— What is required —
Lines from the top of the listing down to the one with "-0.64 eV/atom | - |", inclusive, are to be copied exactly.

— Information supplied —
Computed values

| compound | space group | system | functional | remark | result | measured |
|---|---|---|---|---|---|---|
| Pt7In3 | C2/m | +0.8% uniaxial strain along [010] | PBEsol | - | DOS near E_F (about ±0.2 eV) 0.562 states/eV per atom; E(ε) − E(0) 0.439 meV atom⁻¹; uniaxial stress (tension positive) 1.040 GPa | - |
| Mg3Hg2SeTe4 | #160 | +2% biaxial strain in the (0001) plane, other dimensions held | PBEsol | - | electron effective mass m* 0.04 m₀ | - |
| Li2ReCl6 | #162 | - | rVV10 | not the ground state; without LO-TO splitting | top zone-centre optical mode 325 1/cm | - |
| IrMn8 | I4/mmm | - | r2SCAN | not the ground state; doubtful | Hill-averaged shear modulus G_H 154.4 GPa; Hill-averaged Young's modulus 398.5 GPa; C11 561.6 GPa; C12 138.4 GPa; C13 250.0 GPa; C33 450.8 GPa | - |
| TaNb3O8F4 | Pmm2 | - | evGW0@r²SCAN | - | calculated band gap E_g 3.81 eV | - |
| Gd2Ti2O7 | #12 | - | PBEsol+SOC | - | magnetic moment 1.26 μB/atom | - |
| ZnTiO3 | Pnma | - | r2SCAN | doubtful | electron effective mass m* 0.99 m₀ | - |
| TiSn3S6Te2 | #156 | - | r²SCAN+D3(BJ) | - | formation energy from the elements -0.64 eV/atom | - |
| Tl3AsTe3 | #160 | - | PET-OMAD-S (machine-learned potential) | without LO-TO splitting | top zone-centre optical mode 184 1/cm | - |
| SnBiSe2 | #11 | - | SevenNet-l3i5 (machine-learned potential) | doubtful: it relaxed to a cell whose proportions differ from the given one's by over 8% | formation energy from the elements -0.32 eV/atom | - |
| MnCr | #129 | - | PBEsol | - | a-axis lattice constant 2.778 Å; lattice parameter c 5.589 Å; density ρ 8.232 g/cc; average distance from each atom to its closest neighbor 2.341 Å | - |
| C2N2S2Se | #62 | - | evGW0@PBEsol | - | calculated band gap E_g 4.31 eV | - |
| Bi2S3 | P31c | +0.8% biaxial strain in the (0001) plane | GLLB-SC | - | calculated band gap E_g 2.28 eV | unstrained Bi2S3 (orthorhombic, Pnma): band gap 1.3 eV |
| PtAg3 | P63/mmc | started as P63/mmc | r2SCAN | - | DOS near E_F (about ±0.2 eV) 0.268 states/eV per atom; total energy with respect to the I4/mmm structure 130.0 meV atom⁻¹ | - |
| Fe2OTeCl2 | #59 | at 1 GPa | r2SCAN | - | calculated band gap E_g 0.00 eV | - |
| GdScCu4 | #11 | - | PBEsol | - | magnetic moment 1.20 μB/atom | - |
Calculated properties

compound; case; theory; remark; solute segregation energy from its most stable site in bulk Rh to the most favourable segregation site (negative for exothermic segregation) [eV]
Al at the Σ3(112)[1-10] symmetric tilt GB in fcc Rh; GB solute coverage = 1.41 atoms nm⁻²; DFT-PBEsol; the same calculation in r2SCAN missed its lab check; -0.12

Calculated properties

(001) V<sub>2</sub>Pd<sub>5</sub> surface in C2/c, 7.0 Å film; hybrid DFT (HSE06) (remark: doubtful: it includes the strain energy of another functional's geometry); γ<sub>surf</sub> 1.63 J/m2
Hf<sub>2</sub>TaRh<sub>3</sub>Zn<sub>6</sub> in Cmm2; DFT (LDA); D(E) averaged from about 0.4 eV below to about 0.4 eV above E<sub>F</sub> 0.538 states/eV per atom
{"compound": "CaTeO3", "space_group": "Pnma", "method": "r2SCAN+rVV10", "crystallographic density D_x [g cm⁻³]": 4.83, "ΔE vs. competing phases [meV/atom]": 22, "E_coh [eV atom⁻¹]": 4.81}
{"compound": "(0001) CuGeAsSe surface", "space_group": "R3m", "method": "RPBE", "remark": "on the As side of (0001), next to As and Ge, at a higher saddle than the lowest, with the bond at 1.39 Å", "RPBE transition-state energy for O2 dissociation [eV]": 1.505}
{"compound": "Mo2MnB2 (molybdenum manganese boride)", "space_group": "P4/mbm", "system": "(201) surface", "method": "r2SCAN", "r²SCAN ΔE_ads(H) [eV]": -0.87, "r²SCAN ΔE_ads(N) [eV]": -1.38, "E_ads(H) − E_ads(N) (r2SCAN) [eV]": 0.517}
{"compound": "Al2GeTe", "space_group": "R-3m", "method": "HSE06", "calculated min. direct gap [eV]": 0.63}
{"compound": "SrCdSb (strontium cadmium antimonide)", "space_group": "C2/m", "method": "r2SCAN+rVV10", "crystallographic density D_x [g cm⁻³]": 5.54, "ΔE vs. competing phases [meV/atom]": 52, "E_coh [eV atom⁻¹]": 2.83}
{"compound": "Zr3O3N2", "space_group": "Cmcm", "system": "Zn_i", "method": "r2SCAN, against HSE06's band edges", "defect donor level below the conduction band edge [eV]": 1.45, "min(E_T − E_V, E_C − E_T) for the deepest defect level [eV]": 1.45}
{"compound": "(311) NaCl-type InTe surface", "method": "r2SCAN+rVV10", "work function Φ [eV]": 4.48}
{"compound": "NaGdGeO4", "space_group": "Pnma", "method": "PBE0", "atomic volume [Å³/atom]": 14.3}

Task: estimate the r2SCAN result for Fe9HfY2 in R-3m, No. 166.
Answer: (ρλ)_max (worst transport axis) 26.7 ×10⁻¹⁶ Ω m² and current spin polarisation P 39 %

Q: What does r2SCAN+U give for Na3LiMo2O6 in P-1?
A: The calculated direct band gap is 1.79 eV.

Q: What does DFT-r2SCAN give for LaScGa (Pnma)?
A: The average La Bader charge is 1.03 e, the average Sc Bader charge is 1.26 e and the average Ga Bader charge is -2.29 e.

Q: What does DFT-r2SCAN give for Y₃Rh₉Sn₃Si₂ (P6̄2m)?
A: The average Y Bader charge is 1.75 e, the average Rh Bader charge is -0.89 e, the average Sn Bader charge is 0.49 e and the average Si Bader charge is 0.65 e.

Calculated properties

At the PBE+U linear response, mean field level, CsCu2F7 (P4/mmm, no. 123) (transition: Néel) shows a mean-field Néel temperature by linear response of 1010 K. According to r²SCAN, AlCrVS4 (Pmc21, no. 26) has a volume of 19.0 Å³ per atom. At the r²SCAN level, Ag2RaSnS4 (I-42m, no. 121) shows a volume of 25.9 Å³ per atom. At the GGA-PBE level, CaLa2Co6 (I41/amd) shows an energy of formation of 0.02 eV per atom.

Computed values

SrGeF6 [R-3m]; r2SCAN+U ΔSCF, scaled to measurement; estimated E_abs (Eu²⁺, lowest 4f→5d) 3.93 eV
K4NaAlS4 [I-4]; r2SCAN+U ΔSCF, scaled to measurement; estimated E_abs (Eu²⁺, lowest 4f→5d) 1.60 eV
Sr2BeBr6 [C2]; r2SCAN+U ΔSCF, scaled to measurement; estimated E_abs (Eu²⁺, lowest 4f→5d) 3.12 eV
BaCaSiSeS3 [Pnma]; r2SCAN+U ΔSCF, scaled to measurement; estimated E_abs (Eu²⁺, lowest 4f→5d) 2.79 eV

According to HSE03, the (001) facet of NiNbO4 (nickel niobium oxide) in C2/m, #12 (thickness t = 12.2 Å) has a computed band gap of 0.00 eV.
At the DFT (PBEsol) level, a film, in (110) orientation, of intermetallic Mg3Zn2In (thickness t ≈ 9 Å (ordered-cell indices), Ca substitution at the outermost Mg sites) shows a mean distance to the nearest neighbour of 2.826 Å, a height between the outermost atoms of 8.686 Å and a distance from a replaced site to the nearest atom of the rest of the film of 3.002 Å.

First-principles data

Calculations on a sheet of C (-1% uniaxial strain in its plane, at right angles to a shortest lattice vector) with rSCAN yield a work function φ of 4.29 eV.

Calculations on NiPtRu₂ [Cmmm, #65] with LDA yield a near-Fermi-level density of states (DOS, window half-width ≈ 0.2 eV) of 1.611 states/eV per atom and a mean magnitude of the group velocity on the Fermi surface of 3.335 10⁵ m/s.

With SevenNet-l3i5 (machine-learned potential), we obtain for ErNbO4 [I-4m2] an average volume per atom of 15.0 Å^3/atom.

With GGA-PBEsol, we obtain for AgCo [Pmmn] (on the lattice of AgAl) a calculated energy band gap of 0.00 eV.

With GGA-PBE, we obtain for Ga₅CoHf [P4/mmm, #123] ((001) in-plane biaxial strain of -0.5%) a lattice parameter a of 4.133 angstrom, a c of 6.656 angstrom, a mass density of 8.560 g/cm^3, an average nearest-neighbor distance ⟨d_NN⟩ of 2.573 angstrom, a shortest bond length from Co to its first coordination sphere of 2.446 angstrom and a longest Co–X distance (X = first-shell neighbor) of 2.446 angstrom.

With HSE06+D3(BJ)-ATM, we obtain for a 2D slab of Sb₂TaNbS₈ a calculated energy band gap of 0.00 eV.

Calculations on Ta₆CN₂ [C2/m, #12] ((001) in-plane biaxial strain of +1.2%) with GGA-PBEsol yield an average volume per atom of 13.5 Å^3/atom.

Calculations on NaCl-type HoAs ((110) in-plane biaxial strain of +1.5%) with GGA-PBEsol (remark: not the ground state) yield an average volume per atom of 24.1 Å^3/atom. Measurements on unstrained HoAs (Fm-3m) find a volume of 24.02 Å³/atom (diffraction).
First-principles data

formula  space group  theory  result
SrNb2Ir2  I4/mmm  r2SCAN  states at the Fermi level per eV per atom of its element (Sr 4d) 0.44; states at the Fermi level per eV per atom of its element (Nb 4d) 0.68; states at the Fermi level per eV per atom of its element (Ir 5d) 0.18
Ni2VSn  C2/m  r2SCAN  sizes of spin moments (with spin-orbit coupling, V) 1.59 μB
RbLiInBr3  P2_1/m  r2SCAN+rVV10 shifted to the HSE06 gap  refractive index at long wavelengths 1.82; electronic permittivity 3.31; refractive index at 589 nm 1.88; birefringence at long wavelengths 0.042; birefringence at 589 nm 0.052; Abbe number 18
Mg2ZrZn  Pmmm  r2SCAN  permittivity at 633 nm (ε1) -0.10; permittivity at 633 nm (ε2) 12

Calculated properties

crystal  symmetry  system  method  remark  result  observed
LaCr2Fe2Al8 intermetallic  Fmmm, orthorhombic  -  r2SCAN  -  largest atomic magnetic moment 2.96 Bohr magnetons; net magnetization 0.24 T; absolute value of the spin polarization at E_F 12 %; energy change from FM to the most stable non-FM ordering -170 meV per magnetic atom  -
tantalum gold carbide (Ta5AuC4)  P63/mmc, hexagonal  -  r2SCAN  -  shear modulus 126.1 GPa; Young's modulus E 329 GPa  -
NiAlSb  P4/nmm  -  r2SCAN+rVV10  -  volume per atom 17 Å³ per atom  -
FeCoPd14Be16 intermetallic  Fm-3m, cubic  -  r2SCAN  -  volume per atom 11 Å³ per atom  -
hafnium telluride (Hf3Te7)  R-3, rhombohedral  no spin  rev-vdW-DF2  -  volume per atom 31 Å³ per atom  -
Nb12Mn3Sn intermetallic  Fm-3, cubic  -  r2SCAN  -  largest atomic magnetic moment 3.39 Bohr magnetons; net magnetization 0.18 T; absolute value of the spin polarization at E_F 20 %; energy change from FM to the most stable non-FM ordering 73 meV per magnetic atom  -
Mn2B (dimanganese boride)  P6222, hexagonal  -  r2SCAN  -  total magnetic moment per atom 0.0 μB per atom  -
(NO2)Cu2F5  C2/c  -  r2SCAN+rVV10  -  mass density 3.92 g cm⁻³; signed distance to the hull of all other phases (positive above) 44 meV per atom; cohesive energy 3.58 eV atom⁻¹  -
W2Tc2H3  Pbam  (010) surface  r2SCAN  -  workfunction 4.3 eV  -
chromium zinc boride (Cr3ZnB)  I4/mmm, tetragonal  -  r2SCAN  -  largest atomic magnetic moment 2.64 Bohr magnetons; net magnetization 0.00 T; absolute value of the spin polarization at E_F 0.00 %  -
NbO2F  Cc  -  r2SCAN  -  bulk modulus B_0 23 GPa  NbO2F (alloy, Pm-3m): bulk modulus = 24.8 GPa (synchrotron X-ray diffraction in a diamond anvil cell)
ScGeSeF5  Imma, orthorhombic  -  HSE06  -  calculated energy band gap 2.8 eV  -
titanium vanadium nitride (TiV2N3)  P-3m1, trigonal  -  r2SCAN  -  shear modulus 187 GPa; Young's modulus E 456 GPa  -
NiIrCl5  C2/m  -  r2SCAN+U+rVV10  the magnetic order is undecided  total magnetic moment per atom 0.3 μB per atom  -
nickel aluminum sulfide (NiAlS2)  I212121, orthorhombic  -  r2SCAN  -  mass density 3.50 g cm⁻³; signed distance to the hull of all other phases (positive above) 52 meV per atom; cohesive energy 4.40 eV atom⁻¹  -
Li3IrH6  P-31m  -  HSEsol  -  volume per atom 10 Å³ per atom  -
potassium niobium selenide (K2NbSe3)  C2/m, monoclinic  -  r2SCAN+rVV10  the magnetic order is undecided  total magnetic moment per atom 0.2 μB per atom  -
lanthanum yttrium ruthenium oxide (La2YRuO6)  P21/c, monoclinic  -  HSE06  -  calculated energy band gap 2.1 eV  -
CaSiAs2  I-42d  -  G0W0 with spin-orbit coupling  -  calculated energy band gap 1.9 eV  -
InSn2Sb  R3m  (01-12) surface  r2SCAN+rVV10  -  surface formation energy 0.7 J/m²  -
manganese iron boride (MnFe2B4)  Immm, orthorhombic  -  r2SCAN  -  magnetic polarization (J = μ_0M) from r2SCAN 0.00 T  -
K12Ga5Ge7H41  Pm  -  r2SCAN  -  mass density 2.20 g cm⁻³; signed distance to the hull of all other phases (positive above) 1 meV per atom; cohesive energy 2.48 eV atom⁻¹  -
gold silicide (AuSi)  Cmcm, orthorhombic  no spin  r2SCAN  -  volume per atom 19 Å³ per atom  -
Ni2WO5  P-1  -  r2SCAN+U  -  volume per atom 11 Å³ per atom  -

DFT results

## CoNi₃ (R3̄m)
PET-OMat-S (machine-learned potential) results
remark: without LO-TO splitting
highest Γ-point phonon frequency: 295 1/cm

## Sr₂ZrPbO₆ (P4/mmm), with the lattice vectors of Ba₂ZrPbO₆
DFT-LDA results
remark: without LO-TO splitting
highest Γ-point phonon frequency: 761 1/cm

## Mg2ZnO3 (I4/mmm), +1.6% uniaxial strain along [100]
DFT (PBEsol) results
remark: without LO-TO splitting
highest Γ-point phonon frequency: 560 1/cm

## HfTi₂N₃ (C2/m)
PET-OMat-S (machine-learned potential) results
remark: without LO-TO splitting
highest Γ-point phonon frequency: 602 1/cm

## NaSbO₃ (R3c)
DFT (PBEsol) results
remark: doubtful; without LO-TO splitting
highest Γ-point phonon frequency: 703 1/cm

## ordered Zr₂Ga₀.₅Al₀.₅C (P6̄m2)
SevenNet-0 (machine-learned potential) results
remark: without LO-TO splitting
highest Γ-point phonon frequency: 499 1/cm

## rock-salt ScAs, biaxially strained by +2% in the (001) plane
DFT-LDA results
remark: without LO-TO splitting
highest Γ-point phonon frequency: 266 1/cm

## FePtPd₃Ni₃ (P4̄m2)
EAM (force field) results
remark: without LO-TO splitting
highest Γ-point phonon frequency: 247 1/cm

DFT results

## Gd2S3-type Sc₂O₃(100) surface, 8.4 Å thick
DFT (PBEsol) results
conduction band minimum below the vacuum level: 3.74 eV

## LaFe₂AlO₆(100) surface (Imm2), 11.1 Å thick
r2SCAN meta-GGA results
conduction band minimum below the vacuum level: 4.99 eV

## Ga₃Al₂N₂P₃(100) surface (I-4m2), 5.4 Å thick
HSE12s results
conduction band minimum below the vacuum level: 4.68 eV

## ScBi4SbTe9 (Cm), sheet, 1 layer
r2SCAN+D3(BJ) results
remark: doubtful
conduction band minimum below the vacuum level: 4.27 eV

Cu3 Si1 (P6$_3$/mmc), (0001) slab, thickness t = 8.1 Å by PBEsol => density of electronic states g(E) within roughly 0.2 eV on either side of the Fermi level 0.274 states/eV per atom
Mg2 Pt1 Sr1 (Cmcm), (001) slab, thickness t = 4.1 Å by v2-sregTM => density of electronic states g(E) within roughly 0.2 eV on either side of the Fermi level 0.469 states/eV per atom
NbW3S8 (Pm), sheet, 1 layer by rVV10 => density of electronic states g(E) within roughly 0.2 eV on either side of the Fermi level 0.316 states/eV per atom
Ca1 Cd1 Pd1 (Pnma), (100) slab, thickness t = 10.8 Å by r2SCAN => density of electronic states g(E) within roughly 0.2 eV on either side of the Fermi level 0.456 states/eV per atom
Mo1 Nb2 Ti1 (Fm$\bar{3}$m), (110) slab, thickness t = 9.1 Å by HSE06 => density of electronic states g(E) within roughly 0.2 eV on either side of the Fermi level 1.080 states/eV per atom
Al4 Co1 Ir1 Ni2 (I4mm), (100) slab, thickness t = 10.0 Å by BEEF-vdW => density of electronic states g(E) within roughly 0.2 eV on either side of the Fermi level 0.511 states/eV per atom
Al4 Ni1 Pt2 (R$\bar{3}$m), (10$\bar{1}$0) slab, thickness t = 3.6 Å by r2SCAN+rVV10 => density of electronic states g(E) within roughly 0.2 eV on either side of the Fermi level 0.540 states/eV per atom
Al2 Mo1 W1 (P4mm), (110) slab, thickness t = 4.6 Å by HSE03+SOC => density of electronic states g(E) within roughly 0.2 eV on either side of the Fermi level 0.291 states/eV per atom
As2 Pd8 Pt1 (C2/m), (110) slab, thickness t = 11.5 Å by HSE06 => density of electronic states g(E) within roughly 0.2 eV on either side of the Fermi level 0.427 states/eV per atom
Au2 Np1 Si2 (I4/mmm), (100) slab, thickness t = 4.2 Å by LDA => density of electronic states g(E) within roughly 0.2 eV on either side of the Fermi level 2.368 states/eV per atom, spin polarisation in the vicinity of the Fermi level 86.17 %, largest on-site spin moment 3.657 μ_B
Ir1 Ru1 (Pmma), (001) slab, thickness t = 4.7 Å by HLE17 (remark: doubtful) => density of electronic states g(E) within roughly 0.2 eV on either side of the Fermi level 1.360 states/eV per atom
Ag1 Al2 Co1 (I$\bar{4}$m2), (100) slab, thickness t = 9.1 Å by r2SCAN+rVV10 (remark: doubtful) => density of electronic states g(E) within roughly 0.2 eV on either side of the Fermi level 0.606 states/eV per atom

— Written response —
Computed values

| compound | space group | system | functional | remark | result | measured |
|---|---|---|---|---|---|---|
| Pt7In3 | C2/m | +0.8% uniaxial strain along [010] | PBEsol | - | DOS near E_F (about ±0.2 eV) 0.562 states/eV per atom; E(ε) − E(0) 0.439 meV atom⁻¹; uniaxial stress (tension positive) 1.040 GPa | - |
| Mg3Hg2SeTe4 | #160 | +2% biaxial strain in the (0001) plane, other dimensions held | PBEsol | - | electron effective mass m* 0.04 m₀ | - |
| Li2ReCl6 | #162 | - | rVV10 | not the ground state; without LO-TO splitting | top zone-centre optical mode 325 1/cm | - |
| IrMn8 | I4/mmm | - | r2SCAN | not the ground state; doubtful | Hill-averaged shear modulus G_H 154.4 GPa; Hill-averaged Young's modulus 398.5 GPa; C11 561.6 GPa; C12 138.4 GPa; C13 250.0 GPa; C33 450.8 GPa | - |
| TaNb3O8F4 | Pmm2 | - | evGW0@r²SCAN | - | calculated band gap E_g 3.81 eV | - |
| Gd2Ti2O7 | #12 | - | PBEsol+SOC | - | magnetic moment 1.26 μB/atom | - |
| ZnTiO3 | Pnma | - | r2SCAN | doubtful | electron effective mass m* 0.99 m₀ | - |
| TiSn3S6Te2 | #156 | - | r²SCAN+D3(BJ) | - | formation energy from the elements -0.64 eV/atom | - |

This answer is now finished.